Mr Kan-Dapaah called for closer collaboration between security and state agencies and Civil Society Organisations (CSOs) on effective border management to promote security and peace in the Sub-region.
He said CSOs had data, skills and knowledge which could be tapped as part of efforts to ensure border security and peace in the Sub-region.
“This is the time when active collaboration with CSOs is critical if we want to secure the security of the country,” he said.
He appealed to the media to be circumspect in reporting on security issues to sustain the peace and security of the country.

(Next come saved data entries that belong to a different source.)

{"formula": "PdAu₅Ga₄", "sg": "C2/m, no. 12", "xc": "r2SCAN meta-GGA", "real part of the dielectric constant at a wavelength of 633 nm": -13, "imaginary part of the relative permittivity at 633 nm": 15}
{"formula": "K3P6N11", "sg": "P4132", "xc": "r2SCAN meta-GGA", "average Bader volume of K [Å3]": 21.7, "average Bader volume of P [Å3]": 3.4, "average Bader volume of N [Å3]": 17.6}
{"formula": "La2TiPd9", "sg": "P4/mmm", "xc": "r2SCAN meta-GGA", "volume per atom [Å3/atom]": 17.2}
{"formula": "yttrium oxide hydroxide nitrate (Y₄O(NO₃)(OH)₉)", "sg": "P2₁, no. 4", "xc": "r2SCAN meta-GGA", "K_0 [GPa]": 70}
{"formula": "Ta₆NbRu₂", "sg": "C2/m, no. 12", "xc": "r2SCAN meta-GGA", "mean Bader charge on tantalum atoms [e]": 0.33, "mean Bader charge on niobium atoms [e]": 0.66, "mean Bader charge on ruthenium atoms [e]": -1.32}
{"formula": "Ba₂IClF₂", "sg": "P4mm, no. 99", "xc": "HSE06 hybrid DFT", "calculated smallest direct gap [eV]": 5.61, "calculated band-gap energy (incl. SOC) [eV]": 5.27, "calculated direct gap E_g,dir with spin-orbit coupling included [eV]": 5.27}
{"formula": "Sr₂Cu₃P₄", "sg": "Ibam, no. 72", "xc": "r2SCAN meta-GGA", "real part of the dielectric constant at a wavelength of 633 nm": 11, "imaginary part of the relative permittivity at 633 nm": 8.5}
{"formula": "Ca₂RuSn₂", "sg": "C2/m, no. 12", "xc": "r2SCAN meta-GGA", "intraband plasma frequency [eV]": 2.35, "square root of the mean-square Fermi velocity [×10⁵ m/s]": 2.84, "ρλ [×10⁻¹⁶ Ω m²]": 27.5, "lowest plasma frequency ω_p [eV]": 1.75, "maximum plasma energy ħω_p [eV]": 2.93, "ρλ product along the best axis [×10⁻¹⁶ Ω m²]": 19.5}
{"formula": "Ti₂RhGe₂", "sg": "C2/m, no. 12", "xc": "r2SCAN meta-GGA", "intraband plasma frequency [eV]": 2.85, "square root of the mean-square Fermi velocity [×10⁵ m/s]": 2.66, "ρλ [×10⁻¹⁶ Ω m²]": 17.6, "lowest plasma frequency ω_p [eV]": 2.69, "maximum plasma energy ħω_p [eV]": 3.12, "ρλ product along the best axis [×10⁻¹⁶ Ω m²]": 15.0}
{"formula": "ScIrAs", "sg": "P6̄2m, no. 189", "xc": "r2SCAN meta-GGA", "volume-normalized absorption cross section of a small nanosphere in water (400–700 nm) [μm²/μm³]": 11, "volume-normalized absorption cross section of a small nanosphere in water (700–1350 nm) [μm²/μm³]": 5.0}
{"formula": "NiPt₃Cu₂", "sg": "P4/mmm, no. 123", "xc": "r2SCAN meta-GGA", "size of the spin moment per nickel atom with spin-orbit interaction included [Bohr magnetons]": 1.06}
{"formula": "Rb2Ir3NbO12", "sg": "C2", "xc": "r2SCAN meta-GGA", "average Bader volume of Rb [Å3]": 28.7, "average Bader volume of Ir [Å3]": 10.7, "average Bader volume of Nb [Å3]": 9.1, "average Bader volume of O [Å3]": 13.9}
{"formula": "LaV2Si2C", "sg": "P4/mmm", "xc": "r2SCAN meta-GGA", "volume per atom [Å3/atom]": 15.6}
{"formula": "RaMgS₂", "sg": "Pmmn, no. 59", "xc": "r2SCAN+rVV10", "S 3p orbital occupancy per atom": 5.5, "S 3p-band center vs. VBM (occupied states) [eV]": -1.44}
{"formula": "Ba₂AlRuO₆", "sg": "Fm3̄m, no. 225", "xc": "r2SCAN meta-GGA", "ratio of bulk modulus to shear modulus": 1.69, "longitudinal elastic wave velocity (v_l) [km/s]": 6.82, "transverse wave speed c_T [km/s]": 3.92, "average sound velocity [km/s]": 4.36, "Debye temperature θ_D [K]": 562, "κ_L,min [W m⁻¹ K⁻¹]": 1.5}
{"formula": "Mg2TeS", "sg": "R3m", "xc": "r2SCAN+rVV10", "calculated smallest direct gap [eV]": 2.05, "calculated band-gap energy (incl. SOC) [eV]": 1.78}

Sn on Hf's site next to interstitial N in monoclinic HfO2 (P21/c) (charge +2, C1 symmetry, local vibrational mode: the 2nd highest of 2, an asymmetric O-N-O stretch) was studied in DFT (r2SCAN) (remark: its lab check passed, but had no case like this), where its harmonic wavenumber shift Δν for ¹⁵N-for-¹⁴N substitution at the defect's nitrogen atom equals -19.1 cm⁻¹.
Within DFT (r2SCAN), V_Si-H_i in 4H-carborundum (P63mc) (4H polytype, charge -3, Cs symmetry, local vibrational mode: the 2nd highest of 3 found about its light atoms, a bend or wag of H across its bond to C) (remark: further local modes may be missing) is found to have a change in harmonic vibrational frequency when carbon-13 replaces one carbon-12 atom 1.10 Å from the defect's hydrogen of -8.1 cm⁻¹.
Se on Si's site next to interstitial N in diamond cubic Si (Fd-3m) (charge +1, Cs symmetry, local vibrational mode: the highest of 3) was studied in DFT (r2SCAN), where its harmonic wavenumber shift Δν for ¹⁵N-for-¹⁴N substitution at the defect's nitrogen atom equals -28.5 cm⁻¹.
Within DFT (r2SCAN), C_Si-Hf_Si in α-quartz silicon(IV) oxide (charge +1, C1 symmetry, local vibrational mode: the highest of 2, mainly a stretch of O-C) (remark: its lab check passed, but had no case like this) is found to have a Δω_harm (¹²C→¹³C at defect C) of -42.2 cm⁻¹ and a harmonic wavenumber shift Δν for ¹⁸O-for-¹⁶O substitution at one oxygen atom 1.25 Å from the defect's carbon of -21.2 cm⁻¹.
Computed values

| Crystal | Symmetry | System | Theory | Remark | Result |
|---|---|---|---|---|---|
| FePt (100) | C2/m | thickness t = 17.3 Å | PBEsol | - | work function 5.15 eV |
| Sc2SnO2 (100) | I4/mmm | thickness t = 7.1 Å | LDA | - | surface energy 0.98 J/m² |
| Ta2Pd | Fmmm | neutral Ta vacancy, 27-atom cell, Ta-rich | MACE-MPA-0 (machine-learned potential) | - | formation energy 2.56 eV |
| Al2PSb | I-42d | (110) surface, 8.2 Å film | BEEF-vdW | doubtful: it includes the strain energy of another functional's geometry | surface energy 0.75 J/m² |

The Head of the European Union Delegation in Ghana, IrchardRazaaly, in his remarks, said the security of the Sahel and West African Sub-region was coming under threat through activities of extremists and terrorists.
He said promoting security in the border regions could not be the responsibility of government alone.
Mr Razaaly said the SBS Ghana could help curb the threat of violent extremism in the Sub-region.
“This project will help give a new vision of what borders should look like,” Mr Razaaly said.
The Executive Director of GII, Mrs Linda Ofori-Kwafo, said the emergence of terrorism and extremism was posing a threat to the Sub-region.
She said the porous land borders made border communities vulnerable to terrorist attacks.
Mrs Ofori-Kwafo said the SSB Ghana was seeking the support and collaboration in ensuring effective border security, and the two-day programme gave the beneficiary CSOs the opportunity to receive a grant of 700,000 euros to showcase their projects.
She called for the active involvement of CSOs in border security issues.